Iran was hit by the world’s worst snowstorm in 1972: rescue operations (left); life in Tehran on 11 February 1972 (right). Ettela'at newspaper via Wikipedia

The early February 1972 blizzard in Iran (3–9 February) is often cited as one of the worst and, in some accounts, among the deadliest in modern history. Over the course of about a week, the country was hit by a series of exceptionally intense snowstorms accompanied by severe cold. In some areas, snowfall totals reached several metres, and snowdrifts in the south were estimated at up to 7.9 m (≈26 ft). The town of Ardakan and nearby villages were among the hardest hit, with no survivors reported in Kakkan and Kumar. During the cold spell, temperatures in some areas dropped to −25 °C (−13 °F). Estimates suggest the disaster claimed around 4,000 lives.

The Great Blizzard of 1978: Snow removal in Indiana (photo by Argil Shock / The Fort Wayne News-Sentinel), a car stranded in large snowdrifts in the Ohio Valley, and the synoptic setup over the eastern United States on 26 January 1978. NOAA; NOAA

In the United States, one of the most destructive blizzards was the Great Blizzard of January 1978, which occurred from 24 to 28 January. An exceptionally deep cyclone hit mainly the Ohio Valley and the Great Lakes region: its central pressure dropped to 955.5 hPa, and wind gusts in Cleveland reached 82 mph (132 km/h). The storm brought intense snowfall, massive snowdrifts, and widespread whiteout conditions. It claimed around 90 lives and caused an estimated $100 million in damage (in 1978 dollars).

A North Dakota DOT employee next to the top of a utility pole during a blizzard (March 9, 1966). Collection of Dr. Herbert Kroehl, NGDC via NOAA

One last interesting fact: Yuki-no-Otani

Yuki-no-Otani is a snow corridor along the Tateyama Kurobe Alpine Route, a mountain route across the Northern Japanese Alps that is world-famous for its giant snow walls. In the Tateyama massif, especially near the highest point of the route at Murodo (about 2,450 m (≈ 8,000 ft)), an exceptional amount of snow accumulates during winter. This is due to a combination of the winter northwesterly (monsoonal) flow, which brings moist air from the Sea of Japan, and strong orographic enhancement on the windward side of the Japanese Alps.

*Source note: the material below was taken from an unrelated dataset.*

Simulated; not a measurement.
{"formula": "Sc2ZrRu", "space_group": "Immm", "property": "electric field gradients and quadrupole couplings", "method": {"name": "r²SCAN", "program": "dft", "known_error": "In our tests on 74 crystals, 83 quadrupole couplings of various elements lay typically 10% from the measured ones, and within 25% four times in five, though small ones can be far off."}, "notes": ["The gradients are for atoms at rest. Vzz is the tensor's principal value of largest size. A coupling is the size of eQVzz/h, for the isotope's tabulated quadrupole moment Q (Stone, IAEA, INDC(NDS)-0833, 2021)."], "caution": "Some of these results are doubtful; see the notes after them.", "values": {"sites": {"Sc": {"Vzz_1e21_V_per_m2": 4.42, "asymmetry": 0.38, "Vzz_axis": "along b", "isotope": "45Sc", "quadrupole_coupling_size_MHz": 23.5, "highest_NQR_line_MHz": 4.96}, "Zr": {"Vzz_1e21_V_per_m2": 5.54, "asymmetry": 0.76, "isotope": "91Zr", "quadrupole_coupling_size_MHz": 23.6, "highest_NQR_line_MHz": 6.48}, "Ru": {"Vzz_1e21_V_per_m2": -6.58, "asymmetry": 0.95, "isotope": "101Ru", "quadrupole_coupling_size_MHz": 73.2, "highest_NQR_line_MHz": 19.5}}}, "structure": {"cell": {"a": 3.309, "b": 4.812, "c": 10.069}, "sites": [["Sc", "4i", 0, 0, 0.2903], ["Zr", "2b", 0, 0.5, 0.5], ["Ru", "2d", 0.5, 0, 0.5]], "relaxed_in": "r²SCAN", "starting_structure": "a calculated one from the Alexandria database"}, "ground_state": {"method": "r²SCAN", "program": "dft", "energy_above_hull_meV_per_atom": 32, "magnetic_order": "none"}, "notes_on_the_results": {"notes": ["At Zr and Ru, a coarser mesh of k-points may change the gradient by up to a quarter, or by 0.04 × 10²¹ V/m² where it is small.", "Where the asymmetry is near 1, Vzz's sign and axis say little."]}, "run_times": {"this_property": ["r²SCAN single point with electric field gradients, 2 runs (4 atoms): 15 s (5,184 k-points) and 24 s (12,288 k-points) on 16 vCPUs."]}}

The Tateyama Kurobe Alpine Route runs through the Japanese Alps. Kyodonews/ZUMA Press via CNN

In winter, the route is closed due to the heavy snowfall and reopens in early spring, when heavy machinery must literally cut through the snow to create the corridor. In April 2025, the snow walls reached roughly 16 m (≈ 52 ft), while the historical maximum of around 20 m (≈ 66 ft) was recorded in 2000.

Snow walls on the Tateyama Kurobe Alpine Route; JNTO

Snowfall and Snow Cover on Windy.com

Windy.com offers a wide range of features to help you monitor snowfall, estimate how precipitation will evolve over the next few hours, and assess how much snow may accumulate on the ground.

View from a webcam in Livigno: Belvedere (1 February 2026); Windy.com; webcam source: livigno.panomax.com

For an up-to-date picture of current conditions, use radar and satellite observations, weather-station measurements, radiosonde observations, and webcams, which give a direct view of what is happening on the ground.

Sounding examples: rain, a sufficiently deep warm layer near the surface (left), and snowfall, with temperatures below freezing throughout the profile (right).

For the forecast, Windy.com includes multiple model layers. The key layers for snow conditions are New snow (forecast snowfall accumulation over the selected time period) and Snow depth (forecast snow cover on the ground). In general, the most useful level of detail is obtained by using the highest-resolution model available for a given area.

A vertical cross-section of the atmosphere along a selected route, using the Distance & Planning feature (VFR mode), showing flight levels, precipitation (blue for rain, cyan for snow), visibility, and freezing altitude (blue line); Windy.com

To estimate at what altitude snow may turn into rain, you can use the Freezing altitude information. It shows the approximate altitude of the highest freezing level (0 °C/32 °F) and can be viewed as a map layer, as isolines, or as a vertical cross-section along a selected route in VFR mode.